But Israel should teach the truth about the Nakba

Continuation from previous post...


Of course, we still need to grapple with what Israel teaches its students. It seems to me that only one thing needs to be taught: the truth. If Israeli schools completely ignore talking about some 600,000 Palestinian Arabs having left their homes, some of them (but far from the majority) forced out by the Haganah and IZL, they are failing. If they teach the skewed Palestinian Arab narrative of forced dispossession and unending massacres, they are failing worse.

Yes, teach the Nakba - but teach what really happened. Of course it was a catastrophe for hundreds of thousands of people, but the continuing catastrophe of what has happened to them since 1948 at the hands of their Arab brothers needs to be taught as well.

Yes, there were some massacres and Israel should be embarrassed - but there was also heroism, there were also miracles, there was also the overriding moral imperative to survive and beat back an onslaught that was literally meant to be genocidal.
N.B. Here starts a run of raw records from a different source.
- bare Mo(110) slab, reaction Mo(NMe2)4 → Mo(NMe2)3* + NMe2* (Mo(NMe2)4 = tetrakis(dimethylamido)molybdenum) at a full inhibitor layer of acetic acid (bound by AcOH → C2H3O* + O* + ½ H2; 3.9 per nm²), 1.54 nm² cell, gas at 10 Pa: transition-state theory on r2SCAN+rVV10 (remark: not checked against measurements; from a constrained structure, not a true saddle; the adsorbed precursor is ionized, so this holds only at about one per cell; the inhibitors move aside, over an unknown barrier; the top may be a constrained point on the way into the layer; with estimated vibrations) log10 of the prefactor of the reaction from the adsorbed state in s⁻¹ at 250 °C 9.8, lg(k/s⁻¹) for the reaction starting from the adsorbed state, 250 °C -5.9
- dried amorphous SiO2, with strained, exposed Si and 1.4 free OH per nm², reaction Ru(tmm)(CO)3 → Ru(tmm)(CO)2* + CO (Ru(tmm)(CO)3 = tricarbonyl(trimethylenemethane)ruthenium) at a full inhibitor layer of aniline (bound by aniline → C6H6N* + H*; 1.4 per nm²), less one molecule per cell,, 1.45 nm² cell, gas at 10 Pa: transition-state theory on r2SCAN+rVV10 (remark: not checked against measurements; an unconfirmed saddle; one patch of a glass that a learned potential made; the slab has a lower form; with estimated vibrations) log10 of the prefactor of the reaction from the adsorbed state in s⁻¹ at 250 °C 12.6, lg(k/s⁻¹) for the reaction starting from the adsorbed state, 250 °C -4.3
- Cu2O(100) with 5.6 bridging OH/nm² (model of native copper oxide), reaction Hf(OiPr)4 → Hf(OiPr)3* + OiPr* (with further changes of bonds; Hf(OiPr)4 = tetraisopropoxohafnium), 1.43 nm² cell, gas at 10 Pa: transition-state theory on r2SCAN+rVV10 (remark: this method missed its lab check on sticking probabilities; a lower path may exist; crowded by its periodic images; includes a rearrangement of the surface; with estimated vibrations) log10 of the prefactor of the reaction from the adsorbed state in s⁻¹ at 250 °C 14.2, lg(k/s⁻¹) for the reaction starting from the adsorbed state, 250 °C 4.1
- OH-terminated amorphous Al2O3 (7.2 OH nm⁻²), reaction O-[C4H12NSi]* + AlMe3 → O-AlMe2* + [C4H12NSi]Me (AlMe3 = trimethylaluminium) at a full inhibitor layer of bis(dimethylamino)dimethylsilane (bound by SiMe2(NMe2)2 + H* → SiC4H12N* + C2H7N; 1.8 per nm²), 1.11 nm² cell, gas at 10 Pa: transition-state theory on r2SCAN+rVV10 (remark: not checked against measurements; from a constrained structure, not a true saddle; one patch of a glass that a learned potential made; the slab has a lower form; with estimated vibrations) log10 of the prefactor of the reaction from the adsorbed state in s⁻¹ at 250 °C 13.1, lg(k/s⁻¹) for the reaction starting from the adsorbed state, 250 °C -5.4
- non-crystalline Si3N4 with 4.3 surface NH2 and 4.3 surface NH per square nanometer, reaction Ru(tmm)(CO)3 → Ru(tmm)(CO)2* + CO (Ru(tmm)(CO)3 = tricarbonyl(trimethylenemethane)ruthenium) at a full inhibitor layer of 2,2,6,6-tetramethyl-3,5-heptanedione (enol) (bound by Hthd + NH2* → C11H19O2* + NH3; 1.7 per nm²), 1.16 nm² cell, gas at 10 Pa: transition-state theory on r2SCAN+rVV10 (remark: not checked against measurements; from a constrained structure, not a true saddle; its edge-sharing tetrahedra may be unusually reactive; one patch of a glass that a learned potential made; the slab has a lower form; with estimated vibrations) log10 of the prefactor of the reaction from the adsorbed state in s⁻¹ at 250 °C 13.5, lg(k/s⁻¹) for the reaction starting from the adsorbed state, 250 °C -35.6
- bare (100) face of TiN, reaction [C2H2N3]* + MoCl5 → Cl* + [C2H2N3]MoCl4* at a full inhibitor layer of 1,2,4-triazole (bound by triazole → C2H2N3* + ½ H2; 5.6 per nm²), 1.78 nm² cell, gas at 10 Pa: transition-state theory on r2SCAN+rVV10 (remark: not checked against measurements; from a constrained structure, not a true saddle; with estimated vibrations) log10 of the prefactor of the reaction from the adsorbed state in s⁻¹ at 400 °C 13.2, lg(k/s⁻¹) for the reaction starting from the adsorbed state, 400 °C -22.0
- Si(110), with one H on each top Si atom, reaction Si-H* + BCl3 → Si-BCl2* + HCl, 1.25 nm² cell, gas at 10 Pa: transition-state theory on r2SCAN+rVV10 (remark: this method missed its lab check on sticking probabilities; with estimated vibrations) log10 of the prefactor of the reaction from the adsorbed state in s⁻¹ at 250 °C 11.5, lg(k/s⁻¹) for the reaction starting from the adsorbed state, 250 °C -6.6
- OH-terminated amorphous TiO2 (4.1 OH nm⁻²), reaction [C5H13O2Si]* + Ru(tmm)(CO)3 → [C5H13O2Si]Ru(tmm)(CO)2* + CO (Ru(tmm)(CO)3 = tricarbonyl(trimethylenemethane)ruthenium) at a full inhibitor layer of trimethoxy(propyl)silane (bound by Si(nPr)(OMe)3 + H* → SiC5H13O2* + CH4O; 2.0 per nm²), less one molecule per cell,, 1.46 nm² cell, gas at 10 Pa: transition-state theory on r2SCAN+rVV10 (remark: not checked against measurements; one patch of a glass that a learned potential made; with estimated vibrations) log10 of the prefactor of the reaction from the adsorbed state in s⁻¹ at 250 °C 12.5, lg(k/s⁻¹) for the reaction starting from the adsorbed state, 250 °C -7.9
- amorphous HfO2 with 6.7 OH per nm², reaction [C4H9S]* + Hf(MeCp)2Me(OMe) → Me* + [C4H9S]Hf(MeCp)2(OMe) (Hf(MeCp)2Me(OMe) = methoxo(methyl)bis(methylcyclopentadienyl)hafnium) at a full inhibitor layer of butanethiol (bound by BuSH + OH* → C4H9S* + H2O; 3.3 per nm²), less one molecule per cell,, 1.19 nm² cell, gas at 10 Pa: transition-state theory on r2SCAN+rVV10 (remark: not checked against measurements; one patch of a glass that a learned potential made; with estimated vibrations) log10 of the prefactor of the reaction from the adsorbed state in s⁻¹ at 250 °C 10.4, lg(k/s⁻¹) for the reaction starting from the adsorbed state, 250 °C -2.9
- bare Ru(0001) slab, reaction Hf(NMe2)4 → Hf(NMe2)3* + NMe2* (Hf(NMe2)4 = tetrakis(dimethylamido)hafnium) at a full inhibitor layer of diethyl sulfide (bound by Et2S → C2H5S* + C2H5*; 2.5 per nm²), 1.57 nm² cell, gas at 10 Pa: transition-state theory on r2SCAN+rVV10 (remark: not checked against measurements; an unconfirmed saddle; the inhibitors move aside, over an unknown barrier; with estimated vibrations) log10 of the prefactor of the reaction from the adsorbed state in s⁻¹ at 250 °C 8.6, lg(k/s⁻¹) for the reaction starting from the adsorbed state, 250 °C -4.4
- bare Cu(111) slab, reaction HfCp(NMe2)3 → Hf(C5H5)(NMe2)2* + NMe2* (HfCp(NMe2)3 = (cyclopentadienyl)tris(dimethylamido)hafnium) at a full inhibitor layer of butylamine (bound by BuNH2 → C4H10N* + ½ H2; 6.1 per nm²), less one molecule per cell,, 1.48 nm² cell, gas at 10 Pa: transition-state theory on r2SCAN+rVV10 (remark: not checked against measurements; a surface atom is drawn up, over an unknown barrier; from a constrained structure, not a true saddle; its electronic state is in doubt; with estimated vibrations) log10 of the prefactor of the reaction from the adsorbed state in s⁻¹ at 250 °C 9.8, lg(k/s⁻¹) for the reaction starting from the adsorbed state, 250 °C -36.2
- amorphous Si2N2O functionalized with NH2 at 1.7/nm², OH at 3.4/nm² and NH at 3.4/nm², reaction O-H* + MoOCl4 → O-MoCl4(OH)*, 1.18 nm² cell, gas at 10 Pa: transition-state theory on r2SCAN+rVV10 (remark: this method missed its lab check on sticking probabilities; a higher saddle may lie on the way; its edge-sharing tetrahedra may be unusually reactive; one patch of a glass that a learned potential made; the slab has a lower form; with estimated vibrations) log10 of the prefactor of the reaction from the adsorbed state in s⁻¹ at 250 °C 11.6, lg(k/s⁻¹) for the reaction starting from the adsorbed state, 250 °C 5.5
- amorphous Ta2O5 with 4.7 OH per nm², reaction Ru(tmm)(CO)3 → Ru(tmm)(CO)2* + CO (Ru(tmm)(CO)3 = tricarbonyl(trimethylenemethane)ruthenium) at a full inhibitor layer of aniline (bound by aniline + OH* → C6H6N* + H2O; 3.9 per nm²), less one molecule per cell,, 1.27 nm² cell, gas at 10 Pa: transition-state theory on r2SCAN+rVV10 (remark: not checked against measurements; one patch of a glass that a learned potential made; the slab has a lower form; with estimated vibrations) log10 of the prefactor of the reaction from the adsorbed state in s⁻¹ at 250 °C 12.8, lg(k/s⁻¹) for the reaction starting from the adsorbed state, 250 °C -6.1
- (0001)-oriented 4H-SiC whose topmost Si atoms each carry one chemisorbed H, reaction Si-H* + MoO2Cl2 → Si-MoO2Cl* + HCl, 0.98 nm² cell, gas at 10 Pa: transition-state theory on r2SCAN+rVV10 (remark: this method missed its lab check on sticking probabilities; a lower path may exist; on the hexagonally stacked one of this polytype's two terraces; with estimated vibrations) log10 of the prefactor of the reaction from the adsorbed state in s⁻¹ at 250 °C 11.6, lg(k/s⁻¹) for the reaction starting from the adsorbed state, 250 °C -13.6
- bare W(110) slab, reaction MoCl5 → MoCl4* + Cl* at a full inhibitor layer of thiophene (bound by thiophene → C4H4S*; 2.7 per nm²), less one molecule per cell,, 1.48 nm² cell, gas at 10 Pa: transition-state theory on r2SCAN+rVV10 (remark: not checked against measurements; with estimated vibrations) log10 of the prefactor of the reaction from the adsorbed state in s⁻¹ at 400 °C 13.2, lg(k/s⁻¹) for the reaction starting from the adsorbed state, 400 °C 12.4
- hydroxylated m-ZrO2(-111) surface (4.5 bridging OH/nm²), reaction Mo(MeCp)(CO)2(NO) → Mo(MeCp)(CO)(NO)* + CO (Mo(MeCp)(CO)2(NO) = dicarbonyl(methylcyclopentadienyl)(nitrosyl)molybdenum), 1.33 nm² cell, gas at 10 Pa: transition-state theory on r2SCAN+rVV10 (remark: this method missed its lab check on sticking probabilities; a lower path may exist) log10 of the prefactor of the reaction from the adsorbed state in s⁻¹ at 250 °C 12.9, lg(k/s⁻¹) for the reaction starting from the adsorbed state, 250 °C 4.0
- bare C54 TiSi2(001) surface, reaction [C2H3O2]* + Hf(NMe2)4 → NMe2* + [C2H3O2]Hf(NMe2)3* (Hf(NMe2)4 = tetrakis(dimethylamido)hafnium) at a full inhibitor layer of acetic acid (bound by AcOH → C2H3O2* + H*; 3.2 per nm²), less one molecule per cell,, 1.57 nm² cell, gas at 10 Pa: transition-state theory on r2SCAN+rVV10 (remark: not checked against measurements; an unconfirmed saddle; the slab has a lower form; with estimated vibrations) log10 of the prefactor of the reaction from the adsorbed state in s⁻¹ at 250 °C 13.1, lg(k/s⁻¹) for the reaction starting from the adsorbed state, 250 °C -0.9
AlPdRuSc (No. 216) by r²SCAN → occupation n_3d per Sc atom 1.8, occupied Sc 3d band centre relative to EF -2.82 eV, occupation n_4d per Ru atom 7.6, occupied Ru 4d band centre relative to EF -2.21 eV, occupation n_4d per Pd atom 9.2, occupied Pd 4d band centre relative to EF -4.26 eV
B4Ru5Y2 (No. 69) by r²SCAN → occupation n_4d per Y atom 1.8, occupied Y 4d band centre relative to EF -2.49 eV, occupation n_4d per Ru atom 7.3, occupied Ru 4d band centre relative to EF -2.66 eV, occupation n_2p per B atom 2.3, occupied B 2p band centre relative to EF -3.66 eV
Ba4BrPSe2 (No. 10) by r²SCAN+rVV10 → occupation n_5p per Ba atom 6.0, mean energy of the filled barium 5p states measured from the valence band edge -13.28 eV, occupation n_3p per P atom 5.0, mean energy of the filled phosphorus 3p states measured from the valence band edge -0.53 eV, occupation n_4p per Se atom 5.5, mean energy of the filled selenium 4p states measured from the valence band edge -2.31 eV
B2LiNdO6Rb2 (No. 57) by r²SCAN → occupation n_2p per O atom 5.0, mean energy of the filled oxygen 2p states measured from the valence band edge -2.07 eV
LiNd2IrO6 (P21/c) by r²SCAN → occupation n_5d per Nd atom 1.2, mean energy of the filled neodymium 5d states measured from the valence band edge -3.94 eV, occupation n_5d per Ir atom 6.3, mean energy of the filled iridium 5d states measured from the valence band edge -4.55 eV, occupation n_2p per O atom 4.9, mean energy of the filled oxygen 2p states measured from the valence band edge -3.45 eV
Cu2La2Zn15 (No. 166) by r²SCAN → occupation n_3d per Zn atom 10, occupied Zn 3d band centre relative to EF -7.57 eV
Ag4CuMg5 (No. 123) by r²SCAN → occupation n_3d per Cu atom 9.9, occupied Cu 3d band centre relative to EF -3.06 eV, occupation n_4d per Ag atom 9.9, occupied Ag 4d band centre relative to EF -5.41 eV
Ga3Ge2Mn5 (No. 63) by r²SCAN → occupation n_3d per Mn atom 5.7, occupied Mn 3d band centre relative to EF -2.83 eV, occupation n_4s per Ga atom 1.2, occupied Ga 4s band centre relative to EF -6.74 eV, occupation n_4p per Ga atom 2.3, occupied Ga 4p band centre relative to EF -3.64 eV
Zr4Co4Ge7 (I4/mmm) by r²SCAN → occupation n_4p per Ge atom 2.9, occupied Ge 4p band centre relative to EF -3.78 eV
MnCo4Ge6 (I-42m) by r²SCAN → occupation n_4p per Ge atom 2.8, occupied Ge 4p band centre relative to EF -4.22 eV
PbTeO3 (P41) by r²SCAN → occupation n_5p per Te atom 2.0, mean energy of the filled tellurium 5p states measured from the valence band edge -3.94 eV, occupation n_2p per O atom 5.0, mean energy of the filled oxygen 2p states measured from the valence band edge -2.40 eV
PRuSb (No. 14) by r²SCAN → occupation n_4d per Ru atom 7.5, occupied Ru 4d band centre relative to EF -2.52 eV, occupation n_5s per Sb atom 1.7, occupied Sb 5s band centre relative to EF -8.97 eV, occupation n_5p per Sb atom 3.1, occupied Sb 5p band centre relative to EF -3.02 eV
Zr6FeRu5 (Immm) by r²SCAN → occupation n_4d per Zr atom 2.9, occupied Zr 4d band centre relative to EF -2.76 eV, occupation n_3d per Fe atom 6.9, occupied Fe 3d band centre relative to EF -1.65 eV, occupation n_4d per Ru atom 7.4, occupied Ru 4d band centre relative to EF -2.74 eV
C2FeLa2 (No. 12) by r²SCAN → occupation n_5d per La atom 2.1, occupation n_4f per La atom 0.2, occupied La 4f band centre relative to EF -1.86 eV, occupation n_3d per Fe atom 6.6, occupied Fe 3d band centre relative to EF -2.59 eV, occupation n_2p per C atom 3.2
Ga2LaMg6 (No. 123) by r²SCAN → occupation n_4p per Ga atom 3.0, occupied Ga 4p band centre relative to EF -2.09 eV
Ba4Bi3O12Sr (No. 12) by r²SCAN → occupation n_5p per Ba atom 5.9, occupied Ba 5p band centre relative to EF -11.75 eV, occupation n_6s per Bi atom 1.1, occupied Bi 6s band centre relative to EF -9.41 eV, occupation n_6p per Bi atom 1.2, occupied Bi 6p band centre relative to EF -4.66 eV
Cu3NiSc2 (No. 166) by r²SCAN → occupation n_3d per Sc atom 1.9, occupied Sc 3d band centre relative to EF -2.17 eV, occupation n_3d per Ni atom 8.9, occupied Ni 3d band centre relative to EF -2.05 eV, occupation n_3d per Cu atom 9.7, occupied Cu 3d band centre relative to EF -3.48 eV
IrNi4W (No. 216) by r²SCAN → occupation n_5d per W atom 5.0, occupied W 5d band centre relative to EF -3.46 eV, occupation n_3d per Ni atom 8.8, occupied Ni 3d band centre relative to EF -2.44 eV, occupation n_5d per Ir atom 8.0, occupied Ir 5d band centre relative to EF -3.47 eV
BaMg2Zn (R3m) by r²SCAN → occupation n_5p per Ba atom 6.0, occupied Ba 5p band centre relative to EF -14.32 eV, occupation n_3d per Zn atom 10, occupied Zn 3d band centre relative to EF -7.26 eV
Br5CsNa4 (No. 12) by r²SCAN+rVV10 → occupation n_5p per Cs atom 6.0, mean energy of the filled cesium 5p states measured from the valence band edge -6.49 eV, occupation n_4p per Br atom 5.8, mean energy of the filled bromine 4p states measured from the valence band edge -0.78 eV
Sb2Ta5V (No. 115) by r²SCAN → occupation n_5d per Ta atom 4.2, occupied Ta 5d band centre relative to EF -2.17 eV, occupation n_3d per V atom 4.0, occupied V 3d band centre relative to EF -1.35 eV, occupation n_5s per Sb atom 1.4, occupied Sb 5s band centre relative to EF -11.09 eV
LiPaNi4 (F-43m) by r²SCAN → occupation n_6d per Pa atom 3.8, occupied Pa 6d band centre relative to EF -3.05 eV, occupation n_5f per Pa atom 1.7, occupied Pa 5f band centre relative to EF -1.73 eV, occupation n_3d per Ni atom 8.8, occupied Ni 3d band centre relative to EF -2.19 eV
Br6GaRbTh (No. 163) by r²SCAN+rVV10 → occupation n_5f per Th atom 0.6, mean energy of the filled thorium 5f states measured from the valence band edge -1.64 eV, occupation n_4p per Br atom 5.3, mean energy of the filled bromine 4p states measured from the valence band edge -1.96 eV
CdCl6Cs2Zn (No. 225) by r²SCAN+rVV10 → occupation n_5p per Cs atom 6.0, mean energy of the filled cesium 5p states measured from the valence band edge -5.70 eV, occupation n_4d per Cd atom 10, mean energy of the filled cadmium 4d states measured from the valence band edge -6.82 eV, occupation n_3d per Zn atom 10, mean energy of the filled zinc 3d states measured from the valence band edge -5.09 eV
Al12Ca2Pd (No. 125) by r²SCAN → occupation n_4d per Pd atom 9.3, occupied Pd 4d band centre relative to EF -4.53 eV, occupation n_3p per Al atom 2.3, occupied Al 3p band centre relative to EF -3.19 eV
O6RbSbTe (No. 149) by r²SCAN → occupation n_4p per Rb atom 6.0, mean energy of the filled rubidium 4p states measured from the valence band edge -7.31 eV, occupation n_5s per Sb atom 0.7, mean energy of the filled antimony 5s states measured from the valence band edge -7.41 eV, occupation n_5p per Sb atom 1.1, mean energy of the filled antimony 5p states measured from the valence band edge -3.90 eV
Ag2CdCl6Cu (No. 1) by r²SCAN+U → occupation n_4d per Ag atom 9.9, mean energy of the filled silver 4d states measured from the valence band edge -1.58 eV, occupation n_3d per Cu atom 9.4, mean energy of the filled copper 3d states measured from the valence band edge -3.81 eV, occupation n_4d per Cd atom 10, mean energy of the filled cadmium 4d states measured from the valence band edge -7.65 eV
GdNaO2 (No. 141) by r²SCAN → occupation n_5d per Gd atom 1.3, mean energy of the filled gadolinium 5d states measured from the valence band edge -1.93 eV, occupation n_4f per Gd atom 7.1, mean energy of the filled gadolinium 4f states measured from the valence band edge -1.97 eV, occupation n_2p per O atom 5.0, mean energy of the filled oxygen 2p states measured from the valence band edge -1.39 eV
O8ReScW (No. 156) by r²SCAN+rVV10 → occupation n_3d per Sc atom 1.1, mean energy of the filled scandium 3d states measured from the valence band edge -2.94 eV, occupation n_5d per W atom 3.1, mean energy of the filled tungsten 5d states measured from the valence band edge -3.28 eV, occupation n_5d per Re atom 3.8, mean energy of the filled rhenium 5d states measured from the valence band edge -4.93 eV
SrPd4Sn2 (P42/mnm) by r²SCAN → occupation n_4d per Pd atom 9.4, occupied Pd 4d band centre relative to EF -2.97 eV, occupation n_5s per Sn atom 1.5, occupied Sn 5s band centre relative to EF -7.84 eV, occupation n_5p per Sn atom 2.8, occupied Sn 5p band centre relative to EF -3.14 eV
C3GaTi6 (No. 11) by r²SCAN → occupation n_3d per Ti atom 2.8, occupied Ti 3d band centre relative to EF -2.09 eV, occupation n_4s per Ga atom 1.3, occupied Ga 4s band centre relative to EF -6.34 eV, occupation n_4p per Ga atom 2.5, occupied Ga 4p band centre relative to EF -2.16 eV
Co3O14P4 (No. 14) by r²SCAN+U → occupation n_3d per Co atom 6.9, mean energy of the filled cobalt 3d states measured from the valence band edge -4.34 eV, occupation n_3p per P atom 1.1, mean energy of the filled phosphorus 3p states measured from the valence band edge -6.16 eV, occupation n_2p per O atom 5.0, mean energy of the filled oxygen 2p states measured from the valence band edge -3.80 eV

Teach about how Palestinian Arab nationalism was weak to nonexistent in 1948. Teach how Jordan and Egypt's occupations of "Palestinian" land were not protested. Teach the history of the Mufti and his terror sprees against Jews (not Zionists - Jews.) Teach about how Arab refugees in Israel were integrated into society while those in Arab lands were treated like garbage, and still are. Teach about how UNRWA has ensured that the "refugee" problem will fester until Israel is destroyed.

All of these need to be taught. It doesn't mean that Israeli youngsters shouldn't feel the appropriate sorrow for the suffering of their enemy, but it also doesn't mean that they should forget that they are still the enemy, and the moral imperative is to ensure your own survival before worrying about that of those who tried, and still desire, to destroy you.

For an example of what must be taught, here is an article that I have quoted years ago, from Dorothy Bar-Adon in the Palestine Post, August 17, 1948. In it she discusses how she feels bad over the fact that her neighboring Arab village fled - but also says exactly why they cannot return. It strikes the perfect balance between humanity and self-preservation. Acknowledging the fact that 1948 was a disaster for Arabs in Palestine is not a violation of the Zionist narrative; it should be part and parcel of it - but it must be put in the proper context of the time and the place. 

Because the alternative was unimaginably worse.